Not safe from all harm, but safe in His love and care.
One reason grief is so exhausting is that every step I take is on a balance beam of faith and hope.
I must navigate every necessary task without falling off.
According to one sports writer, “The balance beam is often regarded as the most difficult event in women’s gymnastics at any level of competition. At only four inches wide and four feet off the ground, there’s barely enough space for a person’s foot to fit on the beam let alone enough room to flip and dance.”
But an average competitive routine lasts only 30 to 90 seconds.
I will have to walk this narrow way the rest of my life.
Despair lies in wait on my left. One misstep and I’m lost. Down on the ground, hurting and hopeless. Doubt, guilt, anger and grief threaten to drag me into a pit so deep there’s no way out.
Delusion calls from the right.
Singing a lullaby to my wounded heart-he’s not really gone. “Can’t you feel him in the wind? See him in the clouds?” It would be so easy to just step off the rational and faithful path and embrace some fluffy facsimile of biblical truth.

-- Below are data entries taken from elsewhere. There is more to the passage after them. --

Relaxed structures: Cu2B2SSe3

In Cu2B2SSe3, every B atom was replaced by Al, Ga or In. Each began in the structure of Cu2B2SSe3, and the atoms and the lattice relaxed within its symmetry.

Cu2B2SSe3 (P1), relaxed in r2SCAN (VASP):
16
Lattice="-5.4062 -2.6286 0.0713 -2.9657 2.5879 -4.5447 2.4009 -5.2161 -4.6365" pbc="T T T"
Cu -2.378 -2.831 -8.539
S -4.054 -4.09 -7.723
B -5.513 -2.851 -7.359
Se -1.819 -1.256 -6.843
B -3.454 -5.348 -6.327
B -3.465 -0.154 -6.233
Se 0.391 -4.054 -5.953
Se -5.025 -1.468 -5.848
Cu -1.383 -2.767 -5.093
Se -3.046 -4.325 -4.529
Se -3.021 0.931 -4.521
Cu -4.659 -2.674 -3.817
Se -1.058 -1.43 -3.184
B -2.661 -0.154 -2.791
S -4.25 -1.13 -2.213
Cu -3.812 -2.588 -0.507

Cu2B2SSe3 (P1), relaxed in PBEsol (Quantum ESPRESSO):
16
Lattice="-5.3812 -2.6012 0.0556 -2.9652 2.5621 -4.5139 2.3779 -5.1637 -4.59" pbc="T T T"
Cu -2.393 -2.805 -8.476
S -4.055 -4.051 -7.678
B -5.508 -2.823 -7.311
Se -1.831 -1.254 -6.792
B -3.456 -5.292 -6.285
B -3.465 -0.152 -6.189
Se 0.37 -4.014 -5.894
Se -5.023 -1.453 -5.802
Cu -1.391 -2.738 -5.049
Se -3.049 -4.274 -4.495
Se -3.015 0.933 -4.493
Cu -4.644 -2.644 -3.792
Se -1.057 -1.412 -3.166
B -2.657 -0.153 -2.774
S -4.237 -1.125 -2.204
Cu -3.794 -2.56 -0.518

Cu2Al2SSe3 (P1), relaxed in PBEsol (Quantum ESPRESSO):
16
Lattice="-6.0833 -2.7458 -0.1254 -3.5215 2.7308 -4.9671 2.5432 -5.4764 -4.8512" pbc="T T T"
Cu -2.998 -3.001 -9.179
S -4.745 -4.291 -8.62
Al -6.502 -2.929 -8.078
Se -2.308 -1.554 -7.394
Al -4.134 -5.627 -6.855
Al -4.139 -0.139 -6.787
Se -6.022 -1.497 -6.194
Se 0.103 -4.276 -6.077
Cu -1.733 -2.881 -5.514
Se -3.599 -4.242 -4.953
Se -3.574 1.266 -4.935
Cu -5.387 -2.774 -4.256
Se -1.165 -1.48 -3.685
Al -3.073 -0.168 -3.083
S -4.866 -1.459 -2.5
Cu -4.313 -2.709 -0.683

Cu2Ga2SSe3 (P1), relaxed in PBEsol (Quantum ESPRESSO):
16
Lattice="-6.1037 -2.7536 -0.1257 -3.5342 2.7406 -4.9817 2.5528 -5.4933 -4.8638" pbc="T T T"
Cu -3.005 -3.004 -9.212
S -4.744 -4.297 -8.678
Ga -6.532 -2.935 -8.093
Se -2.321 -1.59 -7.412
Ga -4.151 -5.644 -6.868
Ga -4.153 -0.137 -6.807
Se -6.05 -1.5 -6.182
Se 0.083 -4.285 -6.069
Cu -1.744 -2.888 -5.527
Se -3.609 -4.225 -4.962
Se -3.588 1.302 -4.952
Cu -5.405 -2.788 -4.267
Se -1.156 -1.485 -3.72
Ga -3.078 -0.162 -3.098
S -4.879 -1.497 -2.508
Cu -4.323 -2.721 -0.687

Cu2In2SSe3 (P1), relaxed in PBEsol (Quantum ESPRESSO):
16
Lattice="-6.3884 -2.846 -0.1585 -3.7267 2.8437 -5.1842 2.654 -5.6875 -5.0271" pbc="T T T"
Cu -3.182 -3.114 -9.565
S -4.938 -4.438 -9.15
In -6.88 -3.015 -8.422
Se -2.462 -1.784 -7.697
In -4.384 -5.843 -7.133
In -4.377 -0.137 -7.077
Se -6.432 -1.536 -6.305
Se -0.013 -4.439 -6.156
Cu -1.85 -2.987 -5.741
Se -3.804 -4.215 -5.161
Se -3.782 1.503 -5.151
Cu -5.68 -2.877 -4.447
Se -1.15 -1.533 -3.993
In -3.228 -0.169 -3.235
S -5.119 -1.696 -2.616
Cu -4.523 -2.817 -0.735

Relaxed structures: ScHf3N4

One point defect at a time was put into ScHf3N4: N vacancy (next to 6 Hf); N vacancy (next to 4 Hf and 2 Sc); Hf vacancy. The perfect cell has 32 atoms. Its lattice was held, and the atoms relaxed.

ScHf3N4 (Pm-3m), relaxed in r2SCAN+D3(BJ):
{"group": "Pm-3m", "cell": {"a": 4.499}, "sites": [["Hf", "3c", 0, 0.5, 0.5], ["N", "1b", 0.5, 0.5, 0.5], ["N", "3d", 0, 0, 0.5], ["Sc", "1a", 0, 0, 0]]}

A neutral N vacancy (next to 6 Hf) in ScHf3N4 (Pm-3m), 32-atom cell, relaxed in r2SCAN:
{"group": "Im-3m", "cell": {"a": 9.027}, "sites": [["Hf", "12d", 0, 0.25, 0.5], ["Hf", "12e", 0, 0, 0.2508], ["N", "6b", 0, 0, 0.5], ["N", "24h", 0, 0.2516, 0.2516], ["Sc", "8c", 0.25, 0.25, 0.25]]}

A neutral N vacancy (next to 6 Hf) in ScHf3N4 (Pm-3m), 32-atom cell, relaxed in PBEsol:
{"group": "Im-3m", "cell": {"a": 8.976}, "sites": [["Hf", "12d", 0, 0.25, 0.5], ["Hf", "12e", 0, 0, 0.2542], ["N", "6b", 0, 0, 0.5], ["N", "24h", 0, 0.2504, 0.2504], ["Sc", "8c", 0.25, 0.25, 0.25]]}

A neutral N vacancy (next to 6 Hf) in ScHf3N4 (Pm-3m), 32-atom cell, relaxed in r2SCAN+D3(BJ):
{"group": "Im-3m", "cell": {"a": 8.998}, "sites": [["Hf", "12d", 0, 0.25, 0.5], ["Hf", "12e", 0, 0, 0.2506], ["N", "6b", 0, 0, 0.5], ["N", "24h", 0, 0.2515, 0.2515], ["Sc", "8c", 0.25, 0.25, 0.25]]}

A neutral N vacancy (next to 4 Hf and 2 Sc) in ScHf3N4 (Pm-3m), 32-atom cell, relaxed in r2SCAN:
{"group": "I4/mmm", "cell": {"a": 9.027, "c": 9.027}, "sites": [["Hf", "8f", 0.25, 0.25, 0.25], ["Hf", "8i", 0, 0.2509, 0], ["Hf", "8j", 0, 0.2567, 0.5], ["N", "2a", 0, 0, 0], ["N", "4c", 0, 0.5, 0], ["N", "8h", 0.2492, 0.2492, 0], ["N", "16n", 0, 0.2503, 0.2499], ["Sc", "4d", 0, 0.5, 0.25], ["Sc", "4e", 0, 0, 0.2466]]}

A neutral N vacancy (next to 4 Hf and 2 Sc) in ScHf3N4 (Pm-3m), 32-atom cell, relaxed in PBEsol:
{"group": "I4/mmm", "cell": {"a": 8.976, "c": 8.976}, "sites": [["Hf", "8f", 0.25, 0.25, 0.25], ["Hf", "8i", 0, 0.2506, 0], ["Hf", "8j", 0, 0.2579, 0.5], ["N", "2a", 0, 0, 0], ["N", "4c", 0, 0.5, 0], ["N", "8h", 0.25, 0.25, 0], ["N", "16n", 0, 0.2498, 0.2505], ["Sc", "4d", 0, 0.5, 0.25], ["Sc", "4e", 0, 0, 0.2449]]}

A neutral N vacancy (next to 4 Hf and 2 Sc) in ScHf3N4 (Pm-3m), 32-atom cell, relaxed in r2SCAN+D3(BJ):
{"group": "I4/mmm", "cell": {"a": 8.998, "c": 8.998}, "sites": [["Hf", "8f", 0.25, 0.25, 0.25], ["Hf", "8i", 0, 0.2509, 0], ["Hf", "8j", 0, 0.2563, 0.5], ["N", "2a", 0, 0, 0], ["N", "4c", 0, 0.5, 0], ["N", "8h", 0.2492, 0.2492, 0], ["N", "16n", 0, 0.2503, 0.2499], ["Sc", "4d", 0, 0.5, 0.25], ["Sc", "4e", 0, 0, 0.2468]]}

A neutral Hf vacancy in ScHf3N4 (Pm-3m), 32-atom cell, relaxed in r2SCAN:
{"group": "I4/mmm", "cell": {"a": 9.027, "c": 9.027}, "sites": [["Hf", "2b", 0, 0, 0.5], ["Hf", "4c", 0, 0.5, 0], ["Hf", "16n", 0, 0.2461, 0.2452], ["N", "4d", 0, 0.5, 0.25], ["N", "4e", 0, 0, 0.256], ["N", "8f", 0.25, 0.25, 0.25], ["N", "8i", 0, 0.2615, 0], ["N", "8j", 0, 0.248, 0.5], ["Sc", "8h", 0.2458, 0.2458, 0]]}

A neutral Hf vacancy in ScHf3N4 (Pm-3m), 32-atom cell, relaxed in PBEsol:
{"group": "I4/mmm", "cell": {"a": 8.976, "c": 8.976}, "sites": [["Hf", "2b", 0, 0, 0.5], ["Hf", "4c", 0, 0.5, 0], ["Hf", "16n", 0, 0.2463, 0.2454], ["N", "4d", 0, 0.5, 0.25], ["N", "4e", 0, 0, 0.2548], ["N", "8f", 0.25, 0.25, 0.25], ["N", "8i", 0, 0.2601, 0], ["N", "8j", 0, 0.2482, 0.5], ["Sc", "8h", 0.2461, 0.2461, 0]]}

A neutral Hf vacancy in ScHf3N4 (Pm-3m), 32-atom cell, relaxed in r2SCAN+D3(BJ):
{"group": "I4/mmm", "cell": {"a": 8.998, "c": 8.998}, "sites": [["Hf", "2b", 0, 0, 0.5], ["Hf", "4c", 0, 0.5, 0], ["Hf", "16n", 0, 0.246, 0.2452], ["N", "4d", 0, 0.5, 0.25], ["N", "4e", 0, 0, 0.2555], ["N", "8f", 0.25, 0.25, 0.25], ["N", "8i", 0, 0.261, 0], ["N", "8j", 0, 0.248, 0.5], ["Sc", "8h", 0.2458, 0.2458, 0]]}

Relaxed structures: Fr2NaGaF6

In Fr2NaGaF6, a fraction x of the F atoms was replaced by Cl. Every composition used one cell of 10 atoms with 6 of these sites, and the atoms and the lattice relaxed.

Fr2NaGaF6 (Fm-3m), relaxed in r2SCAN (our DFT code):
{"group": "Fm-3m", "cell": {"a": 8.833}, "sites": [["F", "24e", 0, 0, 0.2824], ["Fr", "8c", 0.25, 0.25, 0.25], ["Ga", "4b", 0, 0, 0.5], ["Na", "4a", 0, 0, 0]]}

Fr2NaGaF6 (Fm-3m), relaxed in optB88-vdW (VASP):
{"group": "Fm-3m", "cell": {"a": 8.833}, "sites": [["F", "24e", 0, 0, 0.2793], ["Fr", "8c", 0.25, 0.25, 0.25], ["Ga", "4b", 0, 0, 0.5], ["Na", "4a", 0, 0, 0]]}

Fr2NaGaF6 (Fm-3m), relaxed in r2SCAN+D3(BJ)-ATM (our DFT code):
{"group": "Fm-3m", "cell": {"a": 8.795}, "sites": [["F", "24e", 0, 0, 0.2817], ["Fr", "8c", 0.25, 0.25, 0.25], ["Ga", "4b", 0, 0, 0.5], ["Na", "4a", 0, 0, 0]]}

Fr2NaGaClF5 (I4mm), relaxed in PBEsol (our DFT code):
{"group": "I4mm", "cell": {"a": 6.54, "c": 9.16}, "sites": [["Cl", "2a", 0, 0, 0.2522], ["F", "2a", 0, 0, 0.7266], ["F", "8c", 0.2069, 0.2069, 0.5094], ["Fr", "4b", 0, 0.5, 0.2494], ["Ga", "2a", 0, 0, 0.5163], ["Na", "2a", 0, 0, 0.9686]]}

Fr2NaGaCl3F3 (Fmm2), relaxed in PBEsol (our DFT code):
{"group": "Fmm2", "cell": {"a": 9.986, "b": 10.15, "c": 9.466}, "sites": [["Cl", "4a", 0, 0, 0.7392], ["Cl", "8c", 0, 0.2391, 0.4935], ["F", "4a", 0, 0, 0.2807], ["F", "8d", 0.1866, 0, 0.4852], ["Fr", "8b", 0.25, 0.25, 0.2497], ["Ga", "4a", 0, 0, 0.4833], ["Na", "4a", 0, 0, 0.0398]]}

Fr2NaGaCl3F3 (Fmm2), relaxed in optB88-vdW (VASP):
{"group": "Fmm2", "cell": {"a": 9.873, "b": 10.152, "c": 9.563}, "sites": [["Cl", "4a", 0, 0, 0.7397], ["Cl", "8c", 0, 0.2398, 0.4935], ["F", "4a", 0, 0, 0.2803], ["F", "8d", 0.1925, 0, 0.486], ["Fr", "8b", 0.25, 0.25, 0.2487], ["Ga", "4a", 0, 0, 0.4842], ["Na", "4a", 0, 0, 0.0392]]}

Fr2NaGaCl3F3 (Fmm2), relaxed in r2SCAN+D3(BJ)-ATM (our DFT code):
{"group": "Fmm2", "cell": {"a": 10.11, "b": 10.173, "c": 9.418}, "sites": [["Cl", "4a", 0, 0, 0.259], ["Cl", "8d", 0.2399, 0, 0.5066], ["F", "4a", 0, 0, 0.7194], ["F", "8c", 0, 0.1823, 0.5149], ["Fr", "8b", 0.25, 0.25, 0.2513], ["Ga", "4a", 0, 0, 0.5169], ["Na", "4a", 0, 0, 0.959]]}

Fr2NaGaCl5F (I4mm), relaxed in PBEsol (our DFT code):
{"group": "I4mm", "cell": {"a": 7.393, "c": 9.566}, "sites": [["Cl", "2a", 0, 0, 0.7327], ["Cl", "8c", 0.2303, 0.2303, 0.4881], ["F", "2a", 0, 0, 0.2914], ["Fr", "4b", 0, 0.5, 0.2437], ["Ga", "2a", 0, 0, 0.4887], ["Na", "2a", 0, 0, 0.0474]]}

Fr2NaGaCl6 (Fm-3m), relaxed in PBEsol (our DFT code):
{"group": "Fm-3m", "cell": {"a": 10.357}, "sites": [["Cl", "24e", 0, 0, 0.2702], ["Fr", "8c", 0.25, 0.25, 0.25], ["Ga", "4b", 0, 0, 0.5], ["Na", "4a", 0, 0, 0]]}

Fr2NaGaCl6 (Fm-3m), relaxed in r2SCAN+D3(BJ)-ATM (our DFT code):
{"group": "Fm-3m", "cell": {"a": 10.38}, "sites": [["Cl", "24e", 0, 0, 0.27], ["Fr", "8c", 0.25, 0.25, 0.25], ["Ga", "4b", 0, 0, 0.5], ["Na", "4a", 0, 0, 0]]}
Relaxed structures: InPS4

In InPS4, every In atom was replaced by Y or La. Each began in the structure of InPS4, and the atoms and the lattice relaxed within its symmetry.

InPS4 (I-4), relaxed in PBEsol (VASP):
{"group": "I-4", "cell": {"a": 5.649, "c": 8.962}, "sites": [["In", "2a", 0, 0, 0], ["P", "2c", 0, 0.5, 0.25], ["S", "8g", 0.1927, 0.7409, 0.3704]]}

YPS4 (I-4), unstable to distortion according to a learned potential, relaxed in PBEsol (VASP):
{"group": "I-4", "cell": {"a": 6.185, "c": 6.92}, "sites": [["P", "2c", 0, 0.5, 0.25], ["S", "8g", 0.1591, 0.7493, 0.3863], ["Y", "2a", 0, 0, 0]]}

YPS4 (I-4), held on the lattice of InPS4, relaxed in PBEsol (VASP):
{"group": "I-4", "cell": {"a": 5.649, "c": 8.962}, "sites": [["P", "2c", 0, 0.5, 0.25], ["S", "8g", 0.1661, 0.7567, 0.3724], ["Y", "2a", 0, 0, 0]]}
Relaxed crystal structures

Li2NiF4 (Imma), relaxed in r2SCAN+U:
{"group": "Imma", "cell": {"a": 5.776, "b": 5.93, "c": 8.259}, "sites": [["Li", "4c", 0.25, 0.25, 0.25], ["Li", "4e", 0, 0.25, 0.6362], ["Ni", "4a", 0, 0, 0], ["F", "8h", 0, 0.016, 0.2391], ["F", "8i", 0.2368, 0.25, 0.0029]]}

LiNiFeF6 (P42nm), relaxed in r2SCAN+U:
{"group": "P4_2nm", "cell": {"a": 4.642, "c": 9.071}, "sites": [["Li", "2a", 0, 0, 0], ["Ni", "2a", 0, 0, 0.3302], ["Fe", "2a", 0, 0, 0.6662], ["F", "4c", 0.306, 0.306, 0.0032], ["F", "4c", 0.3034, 0.3034, 0.3258], ["F", "4c", 0.2961, 0.2961, 0.6668]]}

Ni4Mn5F18 (P321), relaxed in r2SCAN+U:
{"group": "P321", "cell": {"a": 9.017, "c": 4.59}, "sites": [["Ni", "1a", 0, 0, 0], ["Ni", "3e", 0.3487, 0, 0], ["Mn", "2d", "1/3", "2/3", 0.5082], ["Mn", "3f", 0.6914, 0, 0.5], ["F", "6g", 0.0968, 0.2194, 0.7735], ["F", "6g", 0.4394, 0.5435, 0.7498], ["F", "6g", 0.2316, 0.7922, 0.2603]]}

Ni5Mn7F24 (P312), relaxed in r2SCAN+U:
{"group": "P312", "cell": {"a": 10.499, "c": 4.52}, "sites": [["Ni", "1a", 0, 0, 0], ["Ni", "1c", "1/3", "2/3", 0], ["Ni", "3j", 0.504, 0.496, 0], ["Mn", "1f", "2/3", "1/3", 0.5], ["Mn", "3k", 0.1765, 0.8235, 0.5], ["Mn", "3k", 0.8376, 0.1624, 0.5], ["F", "6l", 0.4918, 0.6567, 0.2289], ["F", "6l", 0.6648, 0.5023, 0.2503], ["F", "6l", 0.3426, 0.3429, 0.2583], ["F", "6l", 0.1585, 0.9921, 0.2512]]}

Ni3Mn4F14 (C2/m), relaxed in r2SCAN+U:
{"group": "C2/m", "cell": {"a": 5.314, "b": 20.938, "c": 4.521, "beta": 90.78}, "sites": [["Ni", "2a", 0, 0, 0], ["Ni", "4g", 0, 0.2876, 0], ["Mn", "4h", 0, 0.1498, 0.5], ["Mn", "4h", 0, 0.4289, 0.5], ["F", "4i", 0.1803, 0.5, 0.2465], ["F", "8j", 0.1574, 0.071, 0.254], ["F", "8j", 0.1767, 0.2176, 0.2296], ["F", "8j", 0.1603, 0.3538, 0.2564]]}

Ni4Mn5F18 (P321), relaxed in HSE06:
{"group": "P321", "cell": {"a": 9.034, "c": 4.621}, "sites": [["Ni", "1a", 0, 0, 0], ["Ni", "3e", 0.349, 0, 0], ["Mn", "2d", "1/3", "2/3", 0.5089], ["Mn", "3f", 0.6917, 0, 0.5], ["F", "6g", 0.0981, 0.2199, 0.7765], ["F", "6g", 0.4394, 0.5437, 0.7489], ["F", "6g", 0.2323, 0.7934, 0.2637]]}

RbNiF3 (P63/mmc), relaxed in r2SCAN+U:
{"group": "P6_3/mmc", "cell": {"a": 5.846, "c": 14.312}, "sites": [["Rb", "2b", 0, 0, 0.25], ["Rb", "4f", "1/3", "2/3", 0.0934], ["Ni", "2a", 0, 0, 0], ["Ni", "4f", "1/3", "2/3", 0.8446], ["F", "6h", 0.5174, 0.0348, 0.25], ["F", "12k", 0.8343, 0.6686, 0.0799]]}

Ni4Mn5F18 (P42/mnm), relaxed in r2SCAN+U:
{"group": "P4_2/mnm", "cell": {"a": 4.784, "c": 28.93}, "sites": [["Mn", "2a", 0, 0, 0], ["Ni", "4e", 0, 0, 0.1131], ["Mn", "4e", 0, 0, 0.2213], ["Ni", "4e", 0, 0, 0.3339], ["Mn", "4e", 0, 0, 0.4417], ["F", "4f", 0.3065, 0.3065, 0], ["F", "8j", 0.2984, 0.2984, 0.1145], ["F", "8j", 0.3092, 0.3092, 0.2197], ["F", "8j", 0.2987, 0.2987, 0.3352], ["F", "8j", 0.3093, 0.3093, 0.4408]]}

Ni4Mn5F18 (P321), relaxed in r2SCAN+U:
{"group": "P321", "cell": {"a": 8.976, "c": 4.653}, "sites": [["Ni", "1a", 0, 0, 0], ["Mn", "3e", 0.3515, 0, 0], ["Mn", "2d", "1/3", "2/3", 0.5059], ["Ni", "3f", 0.6917, 0, 0.5], ["F", "6g", 0.1055, 0.2169, 0.7646], ["F", "6g", 0.4251, 0.5289, 0.7413], ["F", "6g", 0.2202, 0.7861, 0.2742]]}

The solid beam is my faith and hope in Jesus Christ.
That what He said is true.
That what He promises will come to pass.
That even though I cannot see proof of life after death, it exists and Dominic is experiencing it.
That, like David said when his baby died, “He cannot come to me, but I can go to him.”
It takes every fiber of my being to focus my will and to direct my attention to the Truth.
Many nights I fall asleep reciting Scripture. Many mornings I wake before the sun and remind myself that even in the dark, God reigns.
So when you see me and I look tired-I am.
But I wait in hope for the LORD…
We wait in hope for the LORD; He is our help and our shield. In Him our hearts rejoice, for we trust in His holy name. May your unfailing love be with us, LORD, even as we put our hope in you.